One-time passwords (OTPs) are everywhere: from logging into your bank account to confirming a food delivery. But how do they actually work? This article explains the mechanisms behind the codes you type every day.

What Is an OTP?

An OTP is a password that is valid for only one login session or transaction. Unlike static passwords that remain the same until you change them, OTPs expire after a single use or after a short time window. This makes them significantly harder for attackers to exploit.

Three Types of OTP

1. SMS-Based OTP

The most common form. A server generates a random code, stores it temporarily, and sends it to your phone via SMS. When you enter the code, the server checks it against the stored value and, if it matches, grants access.

**Strengths:** Universal — works on any phone that can receive texts. No app installation needed.

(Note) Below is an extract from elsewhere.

r²SCAN gives TiZrCd₂O₆ (R3, rhombohedral) (remark: doubtful: it includes the strain energy of another functional's geometry) an energy of mixing from CdZrO3 and CdTiO3 in the R32 structure of -1.279 meV/atom.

**Weaknesses:** Vulnerable to SIM-swap attacks and SS7 protocol exploits. Delivery can be delayed by carrier issues.

2. TOTP (Time-Based One-Time Password)

Used by apps like Google Authenticator and Authy. Both the server and your device share a secret key. Every 30 seconds, both sides independently compute a new 6-digit code using that key and the current time. Since both sides use the same algorithm and the same clock, the codes match.

**Strengths:** Works offline. Not vulnerable to SIM swapping. Codes rotate every 30 seconds.

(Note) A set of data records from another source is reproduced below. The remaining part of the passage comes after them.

Computed values

crystal; space group; case; functional; remark; result
LiMgPdSn; F-43m, #216; -; vdW-DF-cx; -; "density of states within about 0.2 eV of the Fermi level 0.270 states/eV per atom; mean Fermi velocity 9.771 10⁵ m/s; shear modulus (Hill average) 38.47 GPa; Young's modulus (Hill average) 98.56 GPa; elastic constant C11 98.81 GPa; elastic constant C12 63.16 GPa"
CuSn4; Ccce, #68; (001) in-plane biaxial strain of -2%; DFT (PBE); doubtful; density of states within about 0.2 eV of the Fermi level 0.440 states/eV per atom
rutile RuO2; -; -; AM05; -; density of states within about 0.2 eV of the Fermi level 0.565 states/eV per atom
Ba2TiTaO6; P4/mmm, #123; (001) in-plane biaxial strain of -3%; DFT (PBE); -; "density of states within about 0.2 eV of the Fermi level 0.224 states/eV per atom; energy relative to the unstrained cell 29.58 meV/atom; mean in-plane stress, positive in tension -12.44 GPa"
BiGaSb2Te6; R3m, #160; -; vdW-DF-cx; -; density of states within about 0.2 eV of the Fermi level 0.173 states/eV per atom
InFeNP; Pmm2, #25; +3% biaxial strain parallel to (001), zero out-of-plane strain; rev-vdW-DF2; -; "density of states within about 0.2 eV of the Fermi level 0.602 states/eV per atom; mean Fermi velocity 3.336 10⁵ m/s"
BaSrRu2O6; Amm2; +0.5% biaxial strain in the (010) plane; DFT (PBEsol); -; "density of states within about 0.2 eV of the Fermi level 0.625 states/eV per atom; energy relative to the unstrained cell 0.624 meV/atom; mean in-plane stress, positive in tension 1.836 GPa"
rock-salt YBi; Fm-3m; -; DFT (PBE); -; density of states within about 0.2 eV of the Fermi level 0.150 states/eV per atom
Nd2BiO2; I4/mmm; +2% biaxial strain in the (001) plane, other dimensions held; DFT (PBEsol); -; "density of states within about 0.2 eV of the Fermi level 2.196 states/eV per atom; spin polarisation near the Fermi level 93.13 %; largest spin moment on one atom 2.910 μB; energy relative to the unstrained cell 7.601 meV/atom; mean in-plane stress, positive in tension 3.105 GPa"
ThCr2Si2-type Co2ScSi2; -; -; DFT (PBEsol); -; density of states within about 0.2 eV of the Fermi level 0.528 states/eV per atom
Nb2Ti3N5; I4/mmm, #139; +1% strain applied along the [100] axis; DFT-LDA; -; "density of states within about 0.2 eV of the Fermi level 0.429 states/eV per atom; energy relative to the unstrained cell 1.358 meV/atom; uniaxial stress, positive in tension 4.393 GPa"
ReSSe; -; sheet; DFT (PBE); -; "density of states within about 0.2 eV of the Fermi level 0.713 states/eV per atom; mean in-plane Young's modulus of the sheet 83.17 N/m"
NbTeSe; -; 2D slab; DFT (PBEsol); -; density of states within about 0.2 eV of the Fermi level 1.022 states/eV per atom
AuBSi; P63/mmc; -; RPBE; -; density of states within about 0.2 eV of the Fermi level 0.153 states/eV per atom
Cu2Ge2Se2TeS; Pm; -; optB88-vdW; -; density of states within about 0.2 eV of the Fermi level 0.470 states/eV per atom
MoAs; I4_1md, #109; -; r2SCAN+rVV10; -; "density of states within about 0.2 eV of the Fermi level 0.654 states/eV per atom; mean Fermi velocity 3.663 10⁵ m/s"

**Weaknesses:** If you lose your device, recovery can be difficult. Requires initial setup via QR code.

3. HOTP (HMAC-Based One-Time Password)

Similar to TOTP, but instead of using time, it uses an incrementing counter. Each time you generate a code, the counter advances by one. The server tracks the counter value and validates accordingly.

**Strengths:** Does not depend on synchronized clocks. Works in environments without reliable time sources.

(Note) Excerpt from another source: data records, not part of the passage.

Simulation summary

PBEsol gives HfWTi2O8 (Imm2, orthorhombic) a largest on-site spin moment of 0.370 μB.
TPSS gives CSi9 (I-4m2, tetragonal) (remark: doubtful) a DOS within ~0.2 eV of EF of 0.039 states/eV per atom.
r2SCAN+rVV10 predicts that LaNiSi (I41md) (-1% biaxial strain in the (001) plane) has a DOS within ~0.2 eV of EF of 0.697 states/eV per atom.
PBEsol gives Sr2TiRuO6 (I4/m, tetragonal) (remark: doubtful: it includes the strain energy of another functional's geometry) a formation enthalpy of -2.7 eV/atom.
PBE predicts that CdCo2O3 (P3m1, trigonal) (at p = 16 GPa) has a net magnetic moment μ of 0.9 μB per atom.
SevenNet-l3i5 (machine-learned potential) predicts that ScLiZr2O6 (I-42m, tetragonal) (remark: without LO-TO splitting) has a highest-frequency Γ mode without LO–TO splitting of 813 cm-1.
PBEsol predicts that Pb2FeNbO6 (P4/mmm) has a formation enthalpy of -1.8 eV/atom.
LDA gives Mg2SnSiN4 (I-4, tetragonal) a volume per atom of 12 Å3/atom.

Calculated properties

Crystal, Symmetry, System, experiment, Functional, Remark, Result
V₂S₃Te, "Imm2, no. 44", -, -, PBE+D3(BJ), -, net magnetic moment 0.10 μB/atom
Cd₃Zn₃Se₂Te₄, "P3m1, no. 156", uniaxial strain ∥ [1-100]: +1%, -, SevenNet-0 (machine-learned potential), -, volume 30.8 Å³/atom
WSSe, -, "sheet, biaxial strain ε_∥ = +0.5%", -, PBEsol, -, mean distance to the nearest neighbour 2.441 Å; height between the outermost atoms 3.371 Å; shortest distance from W to its first shell of neighbours 2.397 Å; longest distance from W to its first shell of neighbours 2.531 Å
BaBPF10, P-62m, +1.5% biaxial strain in the (0001) plane, -, PBE, -, strain normal to the (0001) plane -1.813 %
La₃Ru₄Fe₄B₆, "Fmm2, no. 42", -, -, PBEsol, -, net magnetic moment 0.16 μB/atom
CsInSeTe, "Pmm2, no. 25", -, -, PBE, -, formation energy -0.68 eV/atom
NaKClI, R3m, at 2 GPa, -, PBE, without LO-TO splitting, highest zone-center phonon frequency 179 cm-1
lanthanum oxyiodide (LaOI), "P4/nmm, no. 129", -, "optical gap 4.82 eV (powder, diffuse reflectance edge)", HSE06@PBE, -, calculated band gap 5.13 eV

**Weaknesses:** Can get out of sync if the counter on the device and server diverge.

The Math Behind TOTP

TOTP uses the HMAC-SHA1 algorithm. Here is a simplified version of the process:

1. Take the shared secret key and the current Unix timestamp divided by 30 (the time step)

2. Compute HMAC-SHA1(secret, timestamp / 30)

3. Extract a 4-byte segment from the hash (dynamic truncation)

4. Convert those bytes to a number and take modulo 10^6 to get a 6-digit code

This entire process happens in milliseconds, both on the server and on your authenticator app.

Why OTPs Matter for Developers

If you are building an application that uses SMS-based OTP, you need to test the entire flow thoroughly:

• Does the code arrive within an acceptable time window?
• Does the code expire correctly after the configured TTL?
• Does rate limiting kick in after too many failed attempts?
• Does the system handle edge cases like expired codes or reused codes?

Temporary phone numbers are valuable for this kind of testing because they let you run end-to-end verification without managing real SIM cards or burning through paid SMS credits.

Conclusion

OTPs are a cornerstone of modern authentication. Understanding how they work — whether time-based, counter-based, or SMS-delivered — helps you make better decisions about security in the applications you build and the services you use.